PROBLEM DESCRIPTION: Only a number is expected in reply: the count of lines below where the word "mass" occurs.

########################################

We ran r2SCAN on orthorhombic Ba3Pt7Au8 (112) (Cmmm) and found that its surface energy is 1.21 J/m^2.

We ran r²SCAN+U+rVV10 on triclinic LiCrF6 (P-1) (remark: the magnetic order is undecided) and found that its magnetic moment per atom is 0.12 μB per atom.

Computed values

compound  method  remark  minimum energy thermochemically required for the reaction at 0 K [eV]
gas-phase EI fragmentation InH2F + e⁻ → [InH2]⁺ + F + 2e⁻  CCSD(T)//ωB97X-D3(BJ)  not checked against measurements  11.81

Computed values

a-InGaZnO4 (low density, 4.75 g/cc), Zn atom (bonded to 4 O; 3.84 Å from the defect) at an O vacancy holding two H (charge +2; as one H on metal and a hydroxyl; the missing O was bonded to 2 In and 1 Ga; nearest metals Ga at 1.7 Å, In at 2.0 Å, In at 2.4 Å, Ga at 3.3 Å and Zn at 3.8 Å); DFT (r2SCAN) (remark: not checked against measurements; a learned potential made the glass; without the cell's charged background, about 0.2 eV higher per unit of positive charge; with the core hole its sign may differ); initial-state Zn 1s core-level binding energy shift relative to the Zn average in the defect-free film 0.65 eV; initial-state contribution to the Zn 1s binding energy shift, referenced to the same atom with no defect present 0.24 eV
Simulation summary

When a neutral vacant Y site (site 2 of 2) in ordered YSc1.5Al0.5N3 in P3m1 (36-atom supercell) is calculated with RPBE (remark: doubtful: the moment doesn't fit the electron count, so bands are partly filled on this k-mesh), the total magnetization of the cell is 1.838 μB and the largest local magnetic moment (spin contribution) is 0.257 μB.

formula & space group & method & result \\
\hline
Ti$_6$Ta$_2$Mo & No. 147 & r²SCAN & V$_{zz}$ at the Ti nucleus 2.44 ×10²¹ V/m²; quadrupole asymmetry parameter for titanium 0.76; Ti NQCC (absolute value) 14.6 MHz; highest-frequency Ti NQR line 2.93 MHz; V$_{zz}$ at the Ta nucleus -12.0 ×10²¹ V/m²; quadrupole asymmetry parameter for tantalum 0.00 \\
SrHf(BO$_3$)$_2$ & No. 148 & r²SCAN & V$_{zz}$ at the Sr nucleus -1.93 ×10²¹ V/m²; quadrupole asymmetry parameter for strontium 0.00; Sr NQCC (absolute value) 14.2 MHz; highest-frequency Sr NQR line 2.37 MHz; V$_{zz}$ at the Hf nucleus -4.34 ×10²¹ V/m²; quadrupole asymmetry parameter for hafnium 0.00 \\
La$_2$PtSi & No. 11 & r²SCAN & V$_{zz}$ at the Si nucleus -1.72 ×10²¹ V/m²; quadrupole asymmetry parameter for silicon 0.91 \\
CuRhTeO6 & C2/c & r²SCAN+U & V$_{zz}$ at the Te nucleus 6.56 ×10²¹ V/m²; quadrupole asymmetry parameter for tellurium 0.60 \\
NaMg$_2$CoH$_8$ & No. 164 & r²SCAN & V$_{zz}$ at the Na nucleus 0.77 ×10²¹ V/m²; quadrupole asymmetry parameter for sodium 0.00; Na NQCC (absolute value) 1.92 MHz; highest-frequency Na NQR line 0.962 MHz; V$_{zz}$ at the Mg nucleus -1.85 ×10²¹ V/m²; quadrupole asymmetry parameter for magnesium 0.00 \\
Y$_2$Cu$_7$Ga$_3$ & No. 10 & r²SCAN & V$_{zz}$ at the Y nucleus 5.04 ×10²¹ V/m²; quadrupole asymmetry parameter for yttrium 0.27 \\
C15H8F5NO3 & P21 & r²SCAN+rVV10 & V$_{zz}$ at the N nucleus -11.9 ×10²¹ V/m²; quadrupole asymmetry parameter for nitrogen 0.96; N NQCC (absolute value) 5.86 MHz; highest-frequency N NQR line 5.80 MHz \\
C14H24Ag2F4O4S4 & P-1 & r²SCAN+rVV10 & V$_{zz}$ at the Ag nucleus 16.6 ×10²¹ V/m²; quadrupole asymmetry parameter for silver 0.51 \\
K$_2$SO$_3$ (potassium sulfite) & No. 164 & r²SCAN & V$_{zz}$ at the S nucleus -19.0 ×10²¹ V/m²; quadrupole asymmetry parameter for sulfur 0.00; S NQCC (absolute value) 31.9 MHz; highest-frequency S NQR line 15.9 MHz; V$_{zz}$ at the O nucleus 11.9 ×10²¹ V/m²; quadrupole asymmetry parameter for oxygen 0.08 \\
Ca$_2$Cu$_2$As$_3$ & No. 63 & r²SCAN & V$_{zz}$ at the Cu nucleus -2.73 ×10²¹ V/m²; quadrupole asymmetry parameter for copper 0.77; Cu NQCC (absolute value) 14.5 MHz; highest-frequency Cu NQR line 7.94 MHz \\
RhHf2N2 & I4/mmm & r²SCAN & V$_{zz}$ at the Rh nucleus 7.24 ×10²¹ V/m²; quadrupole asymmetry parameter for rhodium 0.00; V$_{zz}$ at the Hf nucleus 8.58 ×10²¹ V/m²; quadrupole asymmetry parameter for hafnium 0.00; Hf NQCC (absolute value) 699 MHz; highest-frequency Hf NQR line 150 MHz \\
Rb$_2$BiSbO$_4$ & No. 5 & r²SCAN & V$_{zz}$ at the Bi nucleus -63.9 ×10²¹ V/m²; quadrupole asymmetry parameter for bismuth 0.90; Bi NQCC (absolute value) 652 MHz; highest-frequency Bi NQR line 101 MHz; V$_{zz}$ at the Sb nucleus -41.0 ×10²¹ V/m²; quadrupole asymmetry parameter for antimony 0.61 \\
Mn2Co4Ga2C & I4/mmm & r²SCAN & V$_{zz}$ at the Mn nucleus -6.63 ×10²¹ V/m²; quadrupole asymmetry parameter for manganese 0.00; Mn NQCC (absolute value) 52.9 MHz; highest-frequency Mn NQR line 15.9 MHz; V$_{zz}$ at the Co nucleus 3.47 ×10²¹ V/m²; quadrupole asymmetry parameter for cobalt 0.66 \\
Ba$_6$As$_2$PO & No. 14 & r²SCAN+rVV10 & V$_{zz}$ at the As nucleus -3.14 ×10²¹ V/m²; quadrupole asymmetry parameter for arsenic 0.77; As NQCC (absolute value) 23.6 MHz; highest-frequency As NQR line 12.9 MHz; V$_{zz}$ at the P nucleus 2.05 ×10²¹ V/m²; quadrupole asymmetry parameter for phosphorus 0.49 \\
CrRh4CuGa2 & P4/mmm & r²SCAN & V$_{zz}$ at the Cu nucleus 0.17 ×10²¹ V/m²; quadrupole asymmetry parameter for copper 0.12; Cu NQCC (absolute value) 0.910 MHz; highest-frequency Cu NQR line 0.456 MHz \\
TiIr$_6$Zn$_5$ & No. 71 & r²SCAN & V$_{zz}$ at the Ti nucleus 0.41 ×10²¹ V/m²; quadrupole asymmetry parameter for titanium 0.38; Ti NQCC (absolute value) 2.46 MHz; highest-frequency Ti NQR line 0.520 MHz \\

########################################

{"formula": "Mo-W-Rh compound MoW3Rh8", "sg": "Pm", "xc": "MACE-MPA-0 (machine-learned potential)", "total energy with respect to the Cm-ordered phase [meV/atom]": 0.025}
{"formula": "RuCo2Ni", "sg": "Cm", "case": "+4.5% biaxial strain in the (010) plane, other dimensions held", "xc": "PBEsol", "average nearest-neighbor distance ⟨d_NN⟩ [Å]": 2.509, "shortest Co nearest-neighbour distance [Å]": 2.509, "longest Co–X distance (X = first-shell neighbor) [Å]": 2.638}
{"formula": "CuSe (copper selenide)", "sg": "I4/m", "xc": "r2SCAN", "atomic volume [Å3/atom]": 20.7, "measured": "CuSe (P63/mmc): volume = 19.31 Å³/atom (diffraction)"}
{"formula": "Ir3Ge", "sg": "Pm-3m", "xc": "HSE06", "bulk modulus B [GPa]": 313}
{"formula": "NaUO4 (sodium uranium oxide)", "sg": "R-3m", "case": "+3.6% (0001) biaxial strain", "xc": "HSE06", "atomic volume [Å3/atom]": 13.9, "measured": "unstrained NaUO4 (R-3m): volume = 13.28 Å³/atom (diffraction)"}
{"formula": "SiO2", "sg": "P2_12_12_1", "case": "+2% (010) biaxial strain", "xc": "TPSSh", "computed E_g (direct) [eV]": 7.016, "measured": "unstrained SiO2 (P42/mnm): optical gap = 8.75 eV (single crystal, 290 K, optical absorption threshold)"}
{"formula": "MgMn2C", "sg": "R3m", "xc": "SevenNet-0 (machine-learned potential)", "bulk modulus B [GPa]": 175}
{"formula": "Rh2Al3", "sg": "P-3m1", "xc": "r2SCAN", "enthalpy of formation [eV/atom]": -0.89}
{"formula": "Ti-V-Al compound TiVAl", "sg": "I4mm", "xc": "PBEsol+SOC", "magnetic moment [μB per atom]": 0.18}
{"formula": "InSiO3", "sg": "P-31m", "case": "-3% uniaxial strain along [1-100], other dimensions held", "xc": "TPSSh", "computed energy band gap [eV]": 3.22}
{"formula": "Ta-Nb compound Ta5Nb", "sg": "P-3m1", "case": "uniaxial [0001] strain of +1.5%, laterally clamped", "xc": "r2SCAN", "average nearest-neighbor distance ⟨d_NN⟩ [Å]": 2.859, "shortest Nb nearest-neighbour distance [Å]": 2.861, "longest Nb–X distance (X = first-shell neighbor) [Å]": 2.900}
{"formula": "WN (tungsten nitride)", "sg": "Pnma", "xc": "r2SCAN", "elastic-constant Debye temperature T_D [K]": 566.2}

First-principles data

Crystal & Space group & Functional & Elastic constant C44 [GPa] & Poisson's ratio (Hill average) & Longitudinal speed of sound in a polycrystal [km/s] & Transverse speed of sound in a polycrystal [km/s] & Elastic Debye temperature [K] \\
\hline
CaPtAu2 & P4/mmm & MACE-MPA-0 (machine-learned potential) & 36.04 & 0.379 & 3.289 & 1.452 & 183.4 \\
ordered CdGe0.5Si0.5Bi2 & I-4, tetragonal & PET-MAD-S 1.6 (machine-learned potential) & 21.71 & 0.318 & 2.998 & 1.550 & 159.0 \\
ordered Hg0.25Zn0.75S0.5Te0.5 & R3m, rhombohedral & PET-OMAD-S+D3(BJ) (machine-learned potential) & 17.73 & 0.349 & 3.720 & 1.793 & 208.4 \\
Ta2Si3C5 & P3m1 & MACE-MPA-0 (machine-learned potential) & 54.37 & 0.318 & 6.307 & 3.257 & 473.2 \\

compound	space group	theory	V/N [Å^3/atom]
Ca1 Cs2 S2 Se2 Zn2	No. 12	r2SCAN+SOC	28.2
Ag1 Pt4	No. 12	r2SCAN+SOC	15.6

########################################

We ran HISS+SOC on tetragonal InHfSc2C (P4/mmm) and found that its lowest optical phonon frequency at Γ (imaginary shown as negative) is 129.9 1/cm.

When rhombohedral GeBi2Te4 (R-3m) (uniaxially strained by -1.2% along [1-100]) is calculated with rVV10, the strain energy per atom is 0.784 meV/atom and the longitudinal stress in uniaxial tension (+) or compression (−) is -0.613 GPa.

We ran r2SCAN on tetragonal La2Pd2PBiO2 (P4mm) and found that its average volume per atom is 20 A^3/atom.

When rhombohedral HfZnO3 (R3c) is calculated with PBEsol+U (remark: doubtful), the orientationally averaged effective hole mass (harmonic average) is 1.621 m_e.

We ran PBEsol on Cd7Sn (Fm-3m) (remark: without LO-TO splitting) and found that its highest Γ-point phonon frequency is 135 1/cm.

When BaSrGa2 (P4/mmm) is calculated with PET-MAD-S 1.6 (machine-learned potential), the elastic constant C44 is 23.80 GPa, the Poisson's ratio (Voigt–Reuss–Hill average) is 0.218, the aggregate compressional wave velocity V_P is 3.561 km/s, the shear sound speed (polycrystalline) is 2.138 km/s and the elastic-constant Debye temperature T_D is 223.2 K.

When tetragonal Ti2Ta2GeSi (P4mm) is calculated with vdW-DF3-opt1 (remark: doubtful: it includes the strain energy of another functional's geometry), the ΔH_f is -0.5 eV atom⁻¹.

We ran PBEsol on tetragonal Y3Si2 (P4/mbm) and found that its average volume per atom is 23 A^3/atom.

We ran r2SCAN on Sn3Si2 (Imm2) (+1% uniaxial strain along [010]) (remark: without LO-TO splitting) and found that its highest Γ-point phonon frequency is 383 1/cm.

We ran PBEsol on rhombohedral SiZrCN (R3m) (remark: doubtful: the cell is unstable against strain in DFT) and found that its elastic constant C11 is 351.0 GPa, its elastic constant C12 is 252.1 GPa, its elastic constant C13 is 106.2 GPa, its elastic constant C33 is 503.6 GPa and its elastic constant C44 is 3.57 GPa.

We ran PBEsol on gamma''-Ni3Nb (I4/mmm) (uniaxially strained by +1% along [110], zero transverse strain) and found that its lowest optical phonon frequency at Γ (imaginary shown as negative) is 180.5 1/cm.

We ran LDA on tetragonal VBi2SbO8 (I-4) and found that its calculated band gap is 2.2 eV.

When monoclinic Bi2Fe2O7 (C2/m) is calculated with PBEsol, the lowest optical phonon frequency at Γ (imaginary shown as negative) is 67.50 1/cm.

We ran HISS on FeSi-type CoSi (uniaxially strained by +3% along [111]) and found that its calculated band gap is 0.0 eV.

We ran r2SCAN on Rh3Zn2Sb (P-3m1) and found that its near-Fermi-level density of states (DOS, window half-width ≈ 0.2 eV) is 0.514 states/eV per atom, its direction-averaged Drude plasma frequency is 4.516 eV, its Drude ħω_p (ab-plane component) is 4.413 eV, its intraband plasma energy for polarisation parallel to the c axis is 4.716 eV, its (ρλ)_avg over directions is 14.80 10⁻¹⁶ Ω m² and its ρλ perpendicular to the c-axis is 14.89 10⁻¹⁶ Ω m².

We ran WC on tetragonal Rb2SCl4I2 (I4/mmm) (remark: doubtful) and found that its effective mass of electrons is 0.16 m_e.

########################################

EXERCISE RESULT: 2